1952 Nash-Healey Roadster
Details
- 4.1 Liter, 140 Horsepower Engine
- 2-seat roadster
- Front-engine
- Rear-wheel-drive
Description
The Nash-Healey is a two-seat luxury sports car or gran turismo produced between 1951 and 1954 and marketed by the automaker Nash-Kelvinator as a halo vehicle to promote sales of the other Nash models in North America.
A mating of the upscale Nash Ambassador drivetrain and a handmade European chassis and body, it was the first sports car introduced in the U.S. by a major automaker since the Great Depression. It was the product of the partnership between Nash-Kelvinator and British automaker Donald Healey. Only a year after introduction the car received some styling tweaks by Pinin Farina and subassembly began in Italy.
For 1952, Nash commissioned Italian designer Pininfarina to revise Healey's original body design. One objective was to make the sports car more similar to the rest of Nash's models. The front received a new grille incorporating inboard headlights. The sides gained distinct fender character lines ending with small tailfins in the rear. A curved windshield replaced the previous two-piece flat windshield. The restyled car appeared at that year's Chicago Auto Show. Reflecting its role as a halo car, the Nash Ambassador and Statesman models adopted a Nash-Healey-inspired grille with inboard headlights for 1955, and advertising featured the new Nash with a Nash-Healey in the background to show the obvious similarity.
Pininfarina in Turin built the bodies which, save for aluminum hood, trunk lid and dashboard, became all steel. The aluminum panels, plus careful engineering, reduced curb weight. The Nash engine was enlarged to 252 cu in (4.1 L), producing 140 hp (104 kW; 142 PS) with American-made twin Carter Carburetors .

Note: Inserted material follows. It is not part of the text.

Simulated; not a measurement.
{"formula": "Y3ONS2", "space_group": "C2/m", "property": "self-trapping of a carrier as a small polaron", "of": {"carrier": "electron"}, "method": {"name": "r²SCAN supercell at one k-point, searched from several distortions in PBEsol, with the carrier's self-interaction avoided by taking its energy from an orbital of the distorted, neutral cell and its forces from a run with a twentieth of it", "program": "VASP 6.6.1, with our DFT code for the permittivities", "known_error": "In 34 cases in oxides and halides, of which only three were free holes, it agreed with measurement on whether a carrier traps itself."}, "notes": ["A starting distortion around a single atom was calculated for Y, and for no other element.", "Only a few of the crystal's bonds and sites were distorted, so a trap elsewhere isn't ruled out.", "The remaining notes are on the crystal's structure and ground state.", "The gap in r²SCAN is typically 20 to 30% too narrow, by our tests."], "structure": {"cell": {"a": 15.134, "b": 3.825, "c": 9.522, "beta": 99.54}, "sites": [["Y", "4i", 0.0524, 0, 0.2625], ["Y", "4i", 0.1967, 0, 0.672], ["Y", "4i", 0.3895, 0, 0.0555], ["O", "4i", 0.4599, 0, 0.8613], ["N", "4i", 0.0951, 0, 0.8055], ["S", "4i", 0.2152, 0, 0.1519], ["S", "4i", 0.3648, 0, 0.5302]], "relaxed_in": "r²SCAN", "starting_structure": "a calculated one, made by putting other elements into a structure from the Materials Project or the Crystallography Open Database and relaxing it with the learned potential PET-OMat"}, "values": {"trapping_energy_eV": 0.0}, "ground_state": {"method": "r²SCAN", "program": "our DFT code", "energy_above_hull_meV_per_atom": 7, "magnetic_order": "none"}, "notes_on_the_results": {"notes": ["The supercell has 56 atoms, and its images lie 9.5 Å apart. In that cell, at one mean-value k-point, away from Γ, VASP relaxed four starting distortions with PBEsol, in which none bound the electron, and then the likeliest of them with r²SCAN. In r²SCAN, at that k-point, the undistorted cell's lowest empty orbital is 87% on Y and 7% on S, counting only what lies within spheres about the atoms, which would miss much of it if it is s-like.", "No self-trapped electron was found. From the likeliest starting structure it spread too far to count as localised in both functionals, even when the forces that it exerts on the atoms were artificially increased. So the trapping energy is given as 0. A large polaron, wider than the cell, isn't ruled out."]}, "run_times": {"this_property": ["Our DFT code, r²SCAN single point (14 atoms, 36 k-points): 8 s on 4 vCPUs (AMD EPYC).", "Our DFT code, r²SCAN DFPT Γ-point phonons, permittivity and Born charges with their ground state (14 atoms, 60 k-points, further k-points of its own for the field's response): 60 s on 16 vCPUs (AMD EPYC).", "pydefect, finite-size charge corrections: 3 s on 4 vCPUs (AMD EPYC)."]}}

Shipping costs were considerable, and yet moderated by trans-Atlantic success of Kelvinator in the European marketplace. From Kenosha, Wisconsin the Nash engines and drivetrains went to England for installation in the Healey-fabricated frames. Healey then sent the rolling chassis to Italy, where Pininfarina's craftsmen fashioned the bodywork and assembled the finished product. They were then exported to the U.S., with the car's complicated logistical process resulting in a $5,908 sticker price in 1953, approaching double the new Chevrolet Corvette's $3,513.